In this study, the dependence of typhoon-induced storm surge and wave setup effect on typhoon intensity and size in the South China Sea are examined using the coupled ADCIRC + SWAN model. The model is first verified based on in situ observations in the Pearl River Estuary during the passage of super-typhoon Hato (2017). The model output is in good agreement with the observations, with relative errors and correlation coefficients of 4.97% and 0.80 (wind speed), 1.88% and 0.89 (storm surge), and 5.89% and 0.94 (significant wave height, SWH).
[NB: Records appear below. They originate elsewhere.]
Calculated properties

We ran r²SCAN on In2Ni3Ge [P6/mmm, no. 191] and found that its G is 53 GPa and its modulus of elasticity is 139 GPa.
When Cd14SnTe16 [I-42m] is calculated with r2SCAN+rVV10, the volume is 34.8 Å³ per atom.
When Be4ZnO5 [Imm2, no. 44] is calculated with r²SCAN, the net magnetic moment μ is 0.00 μB per atom.
We ran a fit to the RPA's screening (on r2SCAN's bands) on Si2BC2P [Cmc21, no. 36] and found that its inverse screening length is 1.43 Å⁻¹.
When HgAgPd4Y [I-4m2, no. 119] is calculated with r²SCAN, the net magnetic moment μ is 0.00 μB per atom.
When Ta4Al4NdSr7O24 [P-43m, no. 215] is calculated with r²SCAN, the volume is 11.8 Å³ per atom.
We ran r²SCAN on GeSi3C4 [I-42m, no. 121] and found that its mass per unit volume is 3.97 g/cm³, its energy relative to competing phases is 94 meV per atom and its cohesive energy (E_coh) is 6.17 eV atom⁻¹.
When GdSb12As10PTe36 [Cm, no. 8] is calculated with HSE, the calculated Eg is 0.60 eV.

DFT results

[vdW-DF-cx] beta-Y2Si2O7 (space group C2/m) (remark: doubtful: it includes the strain energy of another functional's geometry): E_form = -3.36 eV/atom
[DFT (PBEsol)] FeSi (space group P6₃/mmc) (remark: doubtful: it includes the strain energy of another functional's geometry): E_form = -0.45 eV/atom [lab value: FeSi (P213): formation enthalpy -76.9 kJ/mol, or -0.399 eV/atom (298 K)]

The coupled model results show that the wave setup has a nonnegligible effect on storm surge simulation. Two sets of numerical experiments are designed to evaluate the variations in wave setup contribution to storm surges upon different typhoon intensities and sizes. With the increase of typhoon intensity or size, both maximum values and extended spatial ranges of the simulated SWH and storm surge increase significantly. In particular, the contribution of wave setup to the maximum storm surge increases nonlinearly with increasing typhoon intensity and size. For typhoon intensities ranging from 25 to 70 m s−1, the wave contribution to the storm surge increases from 0.02 to 0.17 m (1.96–6.66%). For typhoons with sizes from 10 to 60 km, the wave contribution to storm surge increases from 0.05 to 0.13 m (4.89–6.53%). However, when typhoon intensity is above 55 m s−1 or typhoon size is above 40 km, the percentage of wave setup contribution to the total storm surge tends to be saturated robustly. This study underlines the importance of incorporating wave setup effects into simulations of typhoon-induced storm surges, which are very important in mitigating typhoon disasters and designing criteria related to societal infrastructure and coastal engineering.